- **Work instruction**:
Do these statements agree with the PG Exporter text below? Answer yes or no for each and quote the exact words that settle it.
1. Setting skip to true turns a collector off.
2. When a configuration directory holds several YAML files, they are merged from oldest to newest.
3. Each collector has a name that no other collector shares.

━━━ Extract provided ━━━

Configuration

PG Exporter uses a powerful and flexible configuration system that allows you to define custom metrics, control collection behavior, and optimize performance. This guide covers all aspects of configuration from basic setup to advanced customization.

Metrics Collectors

PG Exporter uses a declarative YAML configuration system that provides incredible flexibility and control over metric collection. This guide covers all aspects of configuring PG Exporter for your specific monitoring needs.

Configuration Overview

PG Exporter’s configuration is centered around collectors - individual metric queries with associated metadata. The configuration can be:

  • A single monolithic YAML file (pg_exporter.yml)
  • A directory containing multiple YAML files (merged alphabetically)
  • Custom path specified via command-line or environment variable

Configuration Loading

PG Exporter searches for configuration in the following order:

  1. Command-line argument: --config=/path/to/config
  2. Environment variable: PG_EXPORTER_CONFIG=/path/to/config
  3. Current directory: ./pg_exporter.yml
  4. System config file: /etc/pg_exporter.yml
  5. System config directory: /etc/pg_exporter/

Collector Structure

Each collector is a top-level object in the YAML configuration with a unique name and various properties:

collector_branch_name:           # Unique identifier for this collector
  name: metric_namespace         # Metric prefix (defaults to branch name)
  desc: "Collector description"  # Human-readable description
  query: |                       # SQL query to execute
    SELECT column1, column2
    FROM table
  
  # Execution Control
  ttl: 10                        # Cache time-to-live in seconds
  timeout: 0.1                   # Query timeout in seconds
  fatal: false                   # If true, failure fails entire scrape
  skip: false                    # If true, collector is disabled
  
  # Version Compatibility
  min_version: 100000            # Minimum PostgreSQL version (inclusive)

━━━ Given data ━━━

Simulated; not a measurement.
{"formula": "AgGaTe2", "space_group": "I-42d", "property": "the electronic and static permittivities, Born charges and optical vibrations at Γ", "method": {"name": "the dielectric response, starting from the crystal as relaxed in revPBE+D3", "program": "our DFT code", "as_run": ["Our DFT code calculated the response to a field and the vibrations at Γ by perturbation theory in revPBE+D3, for the relaxed crystal. The k-mesh may be coarse for the vibrations. It wasn't refined further, since a small error in their forces would change the static permittivity by under 4%."], "in_general": "Perturbation theory gives the electronic permittivity and, except in most magnets, the Born charges. Where it can't take the ground state's functional, another stands in. Harmonic vibrations give the ions' part. Against measurements, r²SCAN's electronic permittivity was typically 5% off (HSE06's 2%), at worst 31% high or 66% low, and the top frequency 3%. Across 120 crystals, r²SCAN's static permittivity was typically 4% off below 20, and 21% above. Our DFT code gives the electrons' response and force constants. A repeat uses VASP. Our own scripts take slopes where runs give only forces or Berry phases, impose symmetry and sum rules, find the modes, and apply Gonze and Lee's formulas.", "caveats": ["In our tests r²SCAN's ε∞ was 7% above measurement in GaAs, but 29% in Cu₂O, whose band edge has d states."]}, "notes": ["Our DFT code calculated the response to a field and the vibrations at Γ by perturbation theory in revPBE+D3, for the relaxed crystal. The k-mesh may be coarse for the vibrations. It wasn't refined further, since a small error in their forces would change the static permittivity by under 4%."], "caution": "Some of these results are doubtful; see the notes after them.", "structure": {"cell": {"a": 6.302, "c": 11.979}, "sites": [["Ag", "4a", 0, 0, 0], ["Ga", "4b", 0, 0, 0.5], ["Te", "8d", 0.2662, 0.25, 0.125]], "relaxed_in": "revPBE+D3", "starting_structure": "a measured one from the Crystallography Open Database"}, "values": {"electronic_permittivity": null, "static_permittivity": null, "refractive_index": null, "birefringence": null, "lowest_optical_vibration_at_Γ_in_cm⁻¹": null, "highest_vibration_at_Γ_without_the_longitudinal_shift_in_cm⁻¹": null, "highest_vibration_at_Γ_with_the_longitudinal_shift_in_cm⁻¹": null}, "notes_on_the_results": {"notes": ["This tool's values are printed only as calculated, and are too unsure to count as results. The response to a field didn't converge with the k-points. Our DFT code puts the error of ε∞ at 3.2.", "Electronic permittivity ε∞, with the ions held: 11.51 in the plane of a and b and 11.84 along c, with a mean of 11.62. Well below the gap and above the vibrations, the mean gives a refractive index of 3.409, and the birefringence is 0.049, with the higher index for a field along c. In revPBE+D3, whose gaps are usually too narrow, the least direct gap is only 0.47 eV, so the index and the figures that follow from it may be too large. In our tests r²SCAN's ε∞ was 7% above measurement in GaAs, but 29% in Cu₂O, whose band edge has d states.", "Born charges in e, as means over directions: Ag +1.07, Ga +2.57, Te −1.82 (principal values −2.58, −1.58 and −1.31).", "Static permittivity, with the ions free and the cell held: 13.4 in the plane of a and b and 14.0 along c, with a mean of 13.6. Of the 2.00 that the ions add to the mean, 0.45 comes from the vibration at 205 cm⁻¹ (kinetic energy 60% Ga and 40% Te), 0.45 from that at 203 cm⁻¹ (56% Ga and 44% Te) and 0.44 from that at 209 cm⁻¹ (74% Ga and 26% Te). The lowest vibration that adds 0.1 or more is at 123 cm⁻¹ (65% Ag, 23% Te and 12% Ga), and adds 0.14. The polar vibrations' mean frequency, weighted by what each adds and taken over inverse squares, is 177 cm⁻¹. That leaves out those under 123 cm⁻¹, which together add only 0.10.", "Optical vibrations at Γ, without the longitudinal shift, in cm⁻¹: 16* (×2), 47*, 54, 60* (×2), 123* (×2), 129, 133, 135, 142*, 144, 149* (×2), 203*, 205* (×2), 208, 209* (×2). Those marked * are infrared-active. The lowest one's kinetic energy is 50% Ag and 45% Te, and the highest one's 74% Ga and 26% Te. With the field that a long polar wave brings, the highest frequency in any direction is 219 cm⁻¹.", "The lowest frequency is too near zero to tell whether the crystal would distort, since for such a vibration a real one under 20 cm⁻¹ can't be told from an imaginary one."], "on_the_method": {"caveats": ["This tool's values are printed only as calculated, and are too unsure to count as results.", "In revPBE+D3, whose gaps are usually too narrow, the least direct gap is only 0.47 eV, so the index and the figures that follow from it may be too large.", "The lowest frequency is too near zero to tell whether the crystal would distort, since for such a vibration a real one under 20 cm⁻¹ can't be told from an imaginary one."]}}, "run_times": {"this_calculation": ["Our DFT code, revPBE+D3 DFPT Γ-point phonons, permittivity and Born charges with their ground state (8 atoms, 200 k-points, 800-point k-mesh for the field's response in a reduced basis): 3.0 min on 16 vCPUs (AMD EPYC).", "Our DFT code, revPBE+D3 DFPT permittivity and Born charges with their ground state (8 atoms, 800 k-points, 1,920-point k-mesh for the field's response in a reduced basis): 3.7 min on 32 vCPUs (AMD EPYC).", "Together these used 2.8 vCPU-hours."]}}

━━━

- **Task result**:
1. Yes: "If true, collector is disabled".
2. No: "A directory containing multiple YAML files (merged alphabetically)".
3. Yes: "Each collector is a top-level object in the YAML configuration with a unique name".